Is the realisation that we must reject cruelty even when it comes from our own people, our own tribe so abhorant to us? Because to reject our own leaves us truly alone in the world?
Can I tell you, I would rather be alone.
Just putting it out there.

Sunday, October 4, 2009

Pink: Any of a group of colors reddish in hue, of medium to high lightness, and of low to moderate saturation.


photo from 'glamour puss' kitty wigs company

Blue: 1. The hue of that portion of the visible spectrum lying between green and indigo.


photo from mtv.com

J'aime: I love... (in French)

j'aime la pluie
j'aime etre seul
j'aime lire
e dormir
j'aime mon chien
e ma maison

i love the rain
i love being alone
i love to read
and sleep
i love my dog
and my house

Saturday, October 3, 2009

Enlightenment: The state of being enlightened.

I origninally wanted to title this entry with the definition for NAIVE, but after reading the unflattering Free Dictionary offering, decided to reconsider my current insights by choosing ENLIGHTENMENT instead! HA!!!!

NAIVE:
Lacking worldly experience and understanding, especially:
a.
Simple and guileless; artless: a child with a naive charm.
b. Unsuspecting or credulous.
2. Showing or characterized by a lack of sophistication and critical judgment.
3. One who is artless, credulous, or uncritical.

OUCH!

I wanted to dedicate this entry to my new sense of understanding which is evident to me now that I am in school again and how I cling to ideas and beliefs that have defined me over the past three decades.

I have not changed the core of those beliefs, but feel more day by day, the sandy ground upon which they have been built.

One of my students, a very well educated Swiss man, told me that as he watched the effects of globalisation and the current market trends, he could not help but think of the fall of the Roman Empire. He said, 'All great empires collapse. We are simply witnessing this one in the 21st Century!'

He was able to step back from his personal views to see the BIG picture. And that, my friends, is what I am doing now.

I feel,
Liberated: To set free, as from oppression, confinement, or foreign control.
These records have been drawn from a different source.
[vdW-DF-cx] MgZrIrAl (F-43m), (110) surface, 4.5 Å film: E_vac − E_VBM = 3.23 eV
[rVV10] Sn2PtSe6 (C2/m), sheet, 2 layers: E_vac − E_VBM = 5.70 eV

Simulation summary

crystal	space group	theory	lowest optical phonon at the zone centre (negative if imaginary) [cm⁻¹]
tetragonal WRu8	I4/mmm	DFT-HSE06	115.5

Calculated properties

Q: What does r²SCAN give for Al3As2BP2 in Cm?
A: The mean nearest-neighbour distance of As is 2.167 angstrom and the mean nearest-neighbour distance of P is 2.165 angstrom.

Q: What does HSE give for Al2As5BIn2 in Cm?
A: The mean nearest-neighbour distance of As is 2.269 angstrom.

Q: What does r²SCAN give for AsPPtRb4 in C2/m?
A: The mean nearest-neighbour distance of As is 2.357 angstrom and the mean nearest-neighbour distance of P is 2.221 angstrom.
Simulation summary

Q: What does r²SCAN give for the (011) surface of Nb7B4C4 (space group Immm) (ending in B over B and Nb)?
A: The E_vac − E_F is 3.96 eV.

Task: estimate the r²SCAN result for the (10-11) surface of C14 NbCo2 (space group P63/mmc) (ending in NbCo over Co).
Answer: E_vac − E_F 4.23 eV

Q: What does r²SCAN give for the (10-11) Al2Ti5N3 surface (space group No. 166) (top layer Al, then Ti, Ti, N, N and Ti)?
A: The E_vac − E_F is 3.92 eV.

Task: estimate the r²SCAN result for the (001) CaCo2Si2 surface (space group No. 139) (top layer Si, then 2 Co).
Answer: E_vac − E_F 4.79 eV

Q: What does r²SCAN give for the (001) Cu8O7 surface (space group No. 8) (top layer O, then O and 4 Cu)?
A: The E_vac − E_F is 5.72 eV.

Task: estimate the r²SCAN result for the (0001) Ti2Co3Ga surface (space group No. 164) (top layer a half layer of Co, then Ga).
Answer: E_vac − E_F 4.18 eV

Task: estimate the r²SCAN result for the (111) L21 YAu2In surface (top layer a half layer of In, then Au).
Answer: E_vac − E_F 4.34 eV

Task: estimate the r²SCAN result for the (100) Mg6Ga2N surface (space group No. 225) (top layer Mg2Ga2, then Mg4N).
Answer: E_vac − E_F 3.89 eV

Task: estimate the r²SCAN result for the (101) surface of SrZn11 (space group I41/amd) (ending in Sr over 2 Zn).
Answer: E_vac − E_F 3.20 eV

Q: What does r²SCAN give for the (11-20) La3PdAl3Ge2 surface (space group No. 189) (top layer a half layer of Al, then Al)?
A: The E_vac − E_F is 3.43 eV.

Q: What does r²SCAN give for the (001) surface of ThAu2Ge2 (space group I4/mmm) (ending in half a plane of Au over Ge)?
A: The E_vac − E_F is 4.10 eV.

Task: estimate the r²SCAN result for the (0001) surface of SrAu5 (space group P6/mmm) (ending in 3 Au over SrAu2).
Answer: E_vac − E_F 4.81 eV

The shifting of perception, however slight, and the effects of that shift, is what this experience is teaching me everyday. I would still be sitting in a little dark room had I not decided to go back to school.
Isn't this all ironic? Lost on me as a 19 year old girl, the fruits of study, added to the wealth of my life experience up to this point, have made me ripe for new ideas which challenge my idealogy and idealism. At the risk of showing my age, I say this: I am digging the sh*t out of this. Now I will take my California-bred colloquialisms and leave you.